By MarEx 2018-10-10 19:10:00

American oil major Chevron has decided to leave the Norwegian continental shelf in favor of new prospects in other regions. The firm is transferring its last stake in a Norwegian offshore license - a 20 percent share of Arctic lease block PL859 - to Oslo-listed DNO ASA for an undisclosed sum. 

According to correspondence obtained by Reuters, Norway's oil ministry has agreed to approve the sale and Chevron's departure from the nation's oil sector, on condition that Chevron agrees to fund its share of the decommissioning of the aging Draugen field. The ministry said that the decision means that Chevron will leave the NCS "permanently."

The sale is among Chevron's many other moves to exit the maturing North Sea region. It sold its 40 percent operating share in the UK offshore Rosebank project to Equinor (Statoil) last week, and it is seeking buyers for most of its other assets in the UKCS. It also sold its last interests in the Danish sector of the North Sea to Total last month.

The only UKCS asset that Chevron has expressed an interest in retaining is the Clair field, where it holds a stake of about 20 percent. Lead partner BP is just finishing the development of an expansion at Clair and expects that first oil from a new pair of platforms will begin this year. "Clair is a key advantaged oilfield . . . a giant resource whose second phase is about to begin production and which holds great potential for future developments,” said BP Upstream CEO Bernard Looney in July. 

Heading for shore

Chevron will likely redeploy its capital from North Sea assets to onshore E&P investment. The firm is very active in the Permian Basin shale fields, where it aims to produce 650,000 bpd by 2022. It also holds a 50 percent interest in the supergiant Tengiz field in Kazakhstan: this 25-billion-barrel reservoir is among the world's largest, and it puts out about 450,000 barrels per day. It also generates high volumes of naturally occurring hydrogen sulfide (sour gas), which is presently removed in processing as solid sulfur. The multi-million-tonne storage piles for this waste product may be seen from space, and they have been a source of tension with Kazakh regulators and local residents in years past. 

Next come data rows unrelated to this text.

First-principles data

When the initial uptake of HfCl4 after the inhibitor pyridine (100 Pa; a layer with a one-molecule gap in each cell wherever it stays) on bare C54-TiSi2(001) versus amorphous SiO2 with 4.1 OH per nm² (precursor at 10 Pa) is calculated with transition-state theory on rev-vdW-DF2//r2SCAN+rVV10 (no better than guessing on published processes) (remark: this method missed its lab check on sticking probabilities; first steps on ideal surfaces, not a film's selectivity; one patch of a glass that a learned potential made; the limits are for a further step that takes 1 s or no time; the slab has a lower form; this approach missed its lab check on selectivity; uptake on TiSi2(001) is rough), the lower limit of log10 of the uptake rate on TiSi2(001) over that on SiO2 (150 °C) is -14.7, the lower limit of log10 of the uptake rate on TiSi2(001) over that on SiO2 (250 °C) is -14.9, the lower limit of log10 of the uptake rate on TiSi2(001) over that on SiO2 (350 °C) is -14.7, the upper limit of log10 of the uptake rate on TiSi2(001) over that on SiO2 (150 °C) is -2.4, the upper limit of log10 of the uptake rate on TiSi2(001) over that on SiO2 (250 °C) is -2.5 and the upper limit of log10 of the uptake rate on TiSi2(001) over that on SiO2 (350 °C) is -2.1.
## ordered Na0.25Li2.75P [P3m1]
r2SCAN+rVV10, Reuss's bound at 300 K results
bulk modulus in the Reuss approximation at T = 300 K from the r2SCAN meta-GGA: 35.7 GPa

## Hf2ZrO3 [P-62m]
r2SCAN, Reuss's bound at 300 K results
bulk modulus in the Reuss approximation at T = 300 K from the r2SCAN meta-GGA: 214.0 GPa

## Ba3GaN3 [P63/m]
r2SCAN, Reuss's bound at 300 K results
bulk modulus in the Reuss approximation at T = 300 K from the r2SCAN meta-GGA: 39.1 GPa

## post-perovskite calcium stannate
r2SCAN, Reuss's bound at 300 K results
bulk modulus in the Reuss approximation at T = 300 K from the r2SCAN meta-GGA: 140.4 GPa
expt.: CaSnO3 (Pnma): bulk modulus 162.6 GPa (single crystal, single-crystal X-ray diffraction under pressure)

Simulation summary

formula; space group; case; functional; result
ScFe2CP; Cmcm; Zr substituting for Sc, 1 in 6; DFT (r2SCAN); substitutional energy 0.02 eV
HfTi2Te6; P-31c; -; rev-vdW-DF2; formation enthalpy -0.74 eV/atom
VIr4Ga3; C2/m; Hg substituting for Ga (next to 8 Ir and 4 V), 1 in 12; PET-OMat-S (machine-learned potential); substitutional energy 2.18 eV
NaCdVO4; Cmcm; Cl_O center (2-fold site), 1 in 16; DFT (PBEsol); substitutional energy 2.65 eV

DFT results

| crystal | space group | case | theory | defect's formation energy in mid-gap, under the growth that favours it [eV] | interstitial's formation energy in mid-gap, from its element [eV] |
|---|---|---|---|---|---|
| orthorhombic Bi3NbO7 | #20 | Cu in an interstitial position | the study of a defect (r²SCAN, against HSE06's band edges) | 1.32 | 1.32 |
Crystal & Space group & System & Method & Remark & Result & measured \\
\hline
SrYGa$_4$ & I-4m2 & - & r2SCAN & without LO-TO splitting & top optical phonon 251 cm⁻¹ & - \\
Co$_2$GaGe & Fm-3m & - & PBEsol & - & volume 11.7 Å³ per atom & - \\
Ba$_4$As$_2$HBr & R-3m & biaxial ε$_∥$ = -1.5%, (0001) plane & SOGGA & - & calculated band gap 1.11 eV & - \\
calcite-type strontium carbonate & - & - & HSE06 & - & energy of formation -2.36 eV per atom & SrCO3 (strontianite, Pnma): formation enthalpy = -1225.8 kJ/mol (298 K) \\
TiSi$_3$C$_4$ & P-4m2 & - & PBEsol & - & elastic Debye temperature 787.9 K & - \\
rubidium hydrogen selenide & P2$_1$/m & - & EV93 & - & mean electronic relative permittivity 2.755; long-wavelength refractive index (mean over directions) 1.660 & - \\
ZnPSe2S & P-1 & - & MACE-MPA-0+D3(BJ) (machine-learned potential) & - & volume 21.6 Å³ per atom & - \\
Ba$_3$In$_2$As$_3$P & C2 & - & PBEsol & - & calculated band gap 0.85 eV & - \\
Ag6Zn & C2/m & - & r2SCAN & - & mean distance from the Zn site to its 12 nearest neighbours 2.860 Å & - \\
LaInAlSn & Pmmm & - & PBEsol & - & bulk modulus 64 GPa & - \\
ordered Ta$_{0.5}$Nb$_{0.5}$As & Pc & - & PBEsol+DMFT & - & largest lasting moment of a d shell in the paramagnet 0.078 μB; largest instantaneous moment of a d shell 1.728 μB; mass enhancement of the quasiparticles 1.048 & - \\
Mn$_3$WB$_8$ & Fmmm & - & r2SCAN & - & mean distance from W to its 12 nearest neighbours 2.376 Å & - \\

crystal, symmetry, theory, remark, computed offset of the absorption onset above the band gap [eV], direct absorption onset at α = 10 μm⁻¹ [eV], direct absorption coefficient at 589 nm [per μm], maximum theoretical PV efficiency for a 0.5-micrometer-thick absorber (direct absorption only) [%]
PuYNa₂O₄, P2/m, r2SCAN shifted to the HSE06 gap, -, 0.02, 3.39, 0.00, 7.6
ScAgBaSe₃, P2₁/m, r2SCAN+rVV10 shifted to the HSE06 gap, -, 0.64, 2.86, 1.1, 16.6
NpTl₂LiSe₄, P2/m, r2SCAN+rVV10 shifted to the HSE06 gap, -, 0.27, 1.02, 20, 8.8
vanadium(IV) chloride (VCl₄), P-1, r2SCAN+U+rVV10 shifted to the HSE06 gap, -, 0.15, 3.34, 0.00, 10.5
IrGaCa₂O₆, P2₁/c, r2SCAN shifted to the HSE06 gap, -, 0.08, 1.62, 28, 28.0
OsSrO₃, C2/m, r2SCAN shifted to the HSE06 gap, -, 0.09, 2.39, 0.00, 14.7
Ca₂PF, Pmmn, r2SCAN shifted to the HSE06 gap, -, 0.02, 3.00, 3.8, 24.0
Y₂ErHoN₄, P2/m, r2SCAN shifted to the HSE06 gap, 4f levels left out, 0.38, 1.54, 19, 21.9
PaPbRbS₄, Imma, r2SCAN+rVV10 shifted to the HSE06 gap, -, 0.66, 3.15, 0.00, 7.5
Mn₈Ca₅Sr₃O₂₄, P4/mmm, r2SCAN+U shifted to the HSE06 gap, -, 0.33, 2.62, 0.00, 12.3
BiInNi₂Ti₂, I-42d, r2SCAN shifted to the HSE06 gap + spin-orbit coupling, -, 0.38, 1.21, 66, 12.0
Hg₂AsCl₂, C2/m, r2SCAN+rVV10 shifted to the HSE06 gap, -, 0.62, 3.18, 0.00, 5.3
MgCa₂N₂, P2₁/c, r2SCAN shifted to the HSE06 gap, -, 0.27, 3.50, 0.00, 10.1
Th₂CeBa₃P₆, C2/m, r2SCAN+rVV10 shifted to the HSE06 gap, -, 0.19, 1.19, 27, 24.0
NiP₂O₇, R-3, r2SCAN+U shifted to the HSE06 gap, -, 0.13, 2.81, 0.00, 7.6
YCeO₂S, P3m1, r2SCAN shifted to the HSE06 gap, -, 0.03, 2.78, 0.00, 8.4
AuLaBaSe₃, P2₁/m, r2SCAN+rVV10 shifted to the HSE06 gap, -, 0.13, 3.03, 4.5, 26.1
AuBiOSe, P2₁, r2SCAN shifted to the HSE06 gap, -, 0.14, 2.55, 1.8, 21.6
V₂InCs₃Cl₉, C2/m, r2SCAN+U+rVV10 shifted to the HSE06 gap, -, 0.01, 0.94, 0.00, 11.4
C₂₃H₁₄N₂, P2₁, r2SCAN+rVV10 shifted to the HSE06 gap, -, 0.12, 2.63, 0.00, 9.0
V₃O₅F, P2/m, r2SCAN+U shifted to the HSE06 gap, -, 0.25, 1.65, 39, 24.6
BeLiSb, P6₃mc, r2SCAN shifted to the HSE06 gap, -, 0.56, 2.84, 3.4, 16.5
TmHoNa₂Se₄, P2/m, r2SCAN+rVV10 shifted to the HSE06 gap, 4f levels left out, 1.00, 3.73, 0.00, 0.7
CdTlSF, R-3m, r2SCAN+rVV10 shifted to the HSE06 gap, -, 0.09, 3.69, 0.00, 12.3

Chevron is investing billions of dollars in a new reinjection system that will put the sour gas back into the reservoir, which in turn will raise production by another 250,000 barrels per day. This next phase of Tengiz's expansion, dubbed the Future Growth and Wellhead Pressure Management Project, will cost Chevron and its partners an estimated $37 billion, including an allowance for contingencies.